→ **What to produce**:
According to the court opinion below, how much did the jury award the plaintiff before the amount was cut?

→ **Page excerpt**:
= = = = =

Decided: July 5, 1967.

HANNIE L. JONES, AS ADMINISTRATRIX AD PROSEQUENDUM OF THE ESTATE OF REUBEN O. JONES, DECEASED, PLAINTIFF-APPELLANT,
v.
JUNE STRELECKI, DIRECTOR OF THE DIVISION OF MOTOR VEHICLES OF THE STATE OF NEW JERSEY, DEFENDANT-RESPONDENT



For reversal and remandment -- Chief Justice Weintraub and Justices Jacobs, Francis, Proctor, Hall, Schettino and Haneman. For affirmance -- None. The opinion of the court was delivered by Francis, J.

Francis

This is an automobile negligence death action. The suit was brought against the Director of the Division of Motor Vehicles of the State of New Jersey pursuant to N.J.S. 39:6-78, the Unsatisfied Claim and Judgment Fund Law, because the driver of the vehicle which caused the death is unknown. Following trial a jury returned a verdict for plaintiff in the amount of $20,000. Defendant's motion for a new trial was denied, but a remittitur of $12,000, reducing the judgment to $8,000, was accepted by plaintiff. On defendant's appeal, the Appellate Division found insufficient evidence of negligence to warrant submitting the issue to the jury for determination, set aside the verdict, and remanded the case for the entry of judgment for defendant. We granted plaintiff's petition for certification. 48 N.J. 116 (1966).

There were no eyewitnesses to the fatal accident. Most of the proof adduced came from a State Trooper who appeared

on the scene about 3:55 A.M. on September 29, 1962, some short time after the mishap.

= = = = =

→ **Data excerpt**:
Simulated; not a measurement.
{"formula": "CaLaAgF6", "space_group": "P3", "property": "lattice thermal conductivity", "of": {"temperature_K": 300}, "method": {"name": "the phonons' Boltzmann equation with three-phonon, four-phonon and isotope scattering, and wave-like tunnelling between branches, on forces from r²SCAN", "program": "The DFT code, phono3py 4.13 and FourPhonon 1.3, with our own scripts for the force constants", "known_error": "In our tests near 300 K, some in PBEsol, crystals that were too anharmonic for this method or had imaginary modes came out at 0.3 to 4 times the measured value."}, "notes": ["The crystal is taken as perfectly ordered, and any mixing of its elements on one kind of site, as in a solid solution, would usually lower the conductivity, and greatly if their masses differ widely.", "Wavevectors q are in the reciprocal axes of the conventional cell.", "The remaining notes are on the crystal's structure and ground state.", "r²SCAN puts Cu's and Ag's filled d levels too high, so such a compound's gap is typically 1 to 2 eV too narrow, and can close."], "caution": "Some of these results are doubtful; see the notes after them.", "structure": {"cell": {"a": 6.218, "c": 3.694}, "sites": [["Ag", "1a", 0, 0, 0], ["Ca", "1b", "1/3", "2/3", 0.398], ["La", "1c", "2/3", "1/3", 0.8902], ["F", "3d", 0.0885, 0.6808, 0.8964], ["F", "3d", 0.3902, 0.0828, 0.3924]], "relaxed_in": "r²SCAN", "starting_structure": "a calculated one, made by putting other elements into a structure from the Materials Project or the Crystallography Open Database and relaxing it with the learned potential PET-OMat"}, "values": {"conductivity_W_per_m_K": null}, "ground_state": {"method": "r²SCAN", "program": "dft", "energy_above_hull_meV_per_atom": 15, "magnetic_order": "none"}, "notes_on_the_results": {"notes": ["The conductivity isn't settled, since at 300 K the calculated widths of its phonons are on average 12.7% of their frequencies, and we trust this perturbation theory only up to 8%. Without four-phonon scattering, whose calculated rates are unsure once they are so high, the mean width would be 6.7%. The fitted force constants give no imaginary phonon.", "The solution itself came to 1.00 W/(m K), as a mean over directions. That and the figures below may be far off, and count as no values. In our tests, crystals that were too anharmonic mostly came out at 0.4 to 0.9 times their measured conductivities, but CuI at 4 times. The force constants were fitted to the forces in 158 randomly displaced supercells, with Born charges found by perturbation theory with r²SCAN.", "By direction, the solution came to 0.87 W/(m K) in the plane of a and b, and 1.25 along c.", "The heat capacity is 2.71 MJ/(m³ K). In displacements as large as classical thermal motion's, the cubic forces are 20% of the harmonic ones. The strongest bonds set that figure, which says little of a loosely held atom. Over all the modes, most of which carry little heat, the phonons' widths are on average 12.7% of their frequencies, and would be 6.7% without four-phonon scattering. Four-phonon collisions make 34% of the scattering of those that carry the heat.", "Half of the heat is carried by phonons below 63 cm⁻¹, and nine tenths below 262, in a spectrum that reaches 425. Half is carried by free paths of over 2.5 nm, in modes that hold 1.2% of the heat capacity. Half is carried by phonons that are faster than 2.3 km/s, and half by those that live longer than 1.0 ps. These medians follow whichever modes still carry the heat, so more scattering can raise them.", "By frequency, in steps of 50 cm⁻¹ from zero, the shares of the heat are 36, 29, 14, 7, 4, 4 and 3%, with 4% above 350. By branch, counted from the lowest at each wavevector, the first 6 carry 0, 32, 17, 15, 4 and 6%, and the other 21 together 25%.", "These are the 8 modes with the largest shares of the heat on this mesh of 1,053 wavevectors, each with its number of equivalent wavevectors, its frequency, speed and lifetime, and their joint share: branch 2 at q = (1/9, 0, 0), ×6, 16 cm⁻¹, 2.3 km/s, 34 ps, 11.5%; branch 2 at q = (0, 0, 1/13), ×2, 18 cm⁻¹, 2.5 km/s, 17 ps, 2.5%; branch 2 at q = (1/9, 0, 1/13), ×6, 24 cm⁻¹, 2.4 km/s, 7.7 ps, 2.4%; branch 2 at q = (0, 1/9, 1/13), ×6, 24 cm⁻¹, 2.4 km/s, 7.0 ps, 2.2%; branch 4 at q = (0, 1/9, 1/13), ×6, 52 cm⁻¹, 5.0 km/s, 1.5 ps, 2.0%; branch 4 at q = (1/9, 0, 1/13), ×6, 52 cm⁻¹, 5.0 km/s, 1.2 ps, 1.7%; branch 4 at q = (0, 0, 1/13), ×2, 44 cm⁻¹, 5.0 km/s, 2.8 ps, 1.6%; branch 2 at q = (1/9, 1/9, 0), ×6, 27 cm⁻¹, 2.3 km/s, 5.0 ps, 1.2%. The modes nearest Γ also stand for the longer waves that the mesh misses, so their shares, and those of the lowest frequencies, depend on the mesh. The four-phonon rates are sampled at random, so the lifetime and share of a mode that is scattered mostly that way can be far off.", "It would be 44% higher without four-phonon scattering, the same with one isotope of each element, and the same by relaxation times. Tunnelling between modes gives 46% of it, or 0.46 W/(m K), which is left out of the shares of the heat above. Our own correction for the longest sound waves, which phono3py's mesh samples poorly, gives 6% of the conductivity. In grains of 100 nm, whose walls scatter every phonon, it is 0.94 W/(m K), or 94% as much. That includes 0.46 W/(m K) of tunnelling, which was calculated again with the walls' scattering added to the modes' widths. Of the heat in those grains, tunnelling aside, half is carried below 70 cm⁻¹ and nine tenths below 270, and the lowest three branches carry 45%. With tunnelling, the conductivity within such a grain is 0.81 W/(m K) along a, 0.81 along b and 1.21 along c. Tunnelling isn't calculated again for the mean values without four-phonon scattering and with one isotope of each element, but is held at 0.46 W/(m K).", "By the fitted force constants, the lowest optical mode at Γ is 16 cm⁻¹, moving the atoms mostly along c, with 73% of its kinetic energy on Ag and 15% on La; and the lowest mode of the waves that double the cell, at M, is 14 cm⁻¹, moving the atoms mostly along c, with 100% of its kinetic energy on Ag. Under 40 cm⁻¹ the fit can be off by tens of cm⁻¹, and can hide a weak instability. A mode can be low because its atoms are heavy, so these shares needn't show which atom is held most loosely.", "At 300 K its phonons are strongly damped. Heat then also shifts their frequencies, which is left out, and can change the value by a third or more.", "A separate calculation of its harmonic spectrum, by frozen waves, found no imaginary mode at its own wavevectors."]}, "run_times": {"this_property": ["Drawing of randomly displaced supercells: 1 s on 4 vCPUs (Intel Xeon).", "r²SCAN single point, 162 runs: from 7 s (27 atoms, 2×2×2 k-mesh) to 21 s (45 atoms, 2×2×2 k-mesh) on 4 vCPUs (AMD EPYC), summing to 37 min.", "r²SCAN DFPT permittivity and Born charges with their ground state (9 atoms, 72 k-points, further k-points of its own for the field's response): 13 s on 16 vCPUs (Intel Xeon).", "phono3py and FourPhonon, phonon Boltzmann transport with three-phonon scattering and randomly sampled four-phonon processes, after a fit of force constants to given forces (9 atoms, 1,053 three-phonon q-points): 3.3 min on 16 vCPUs (AMD EPYC).", "Together these used 3.4 vCPU-hours."]}}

= = = = =

→ **Answer for the task**:
The jury awarded $20,000.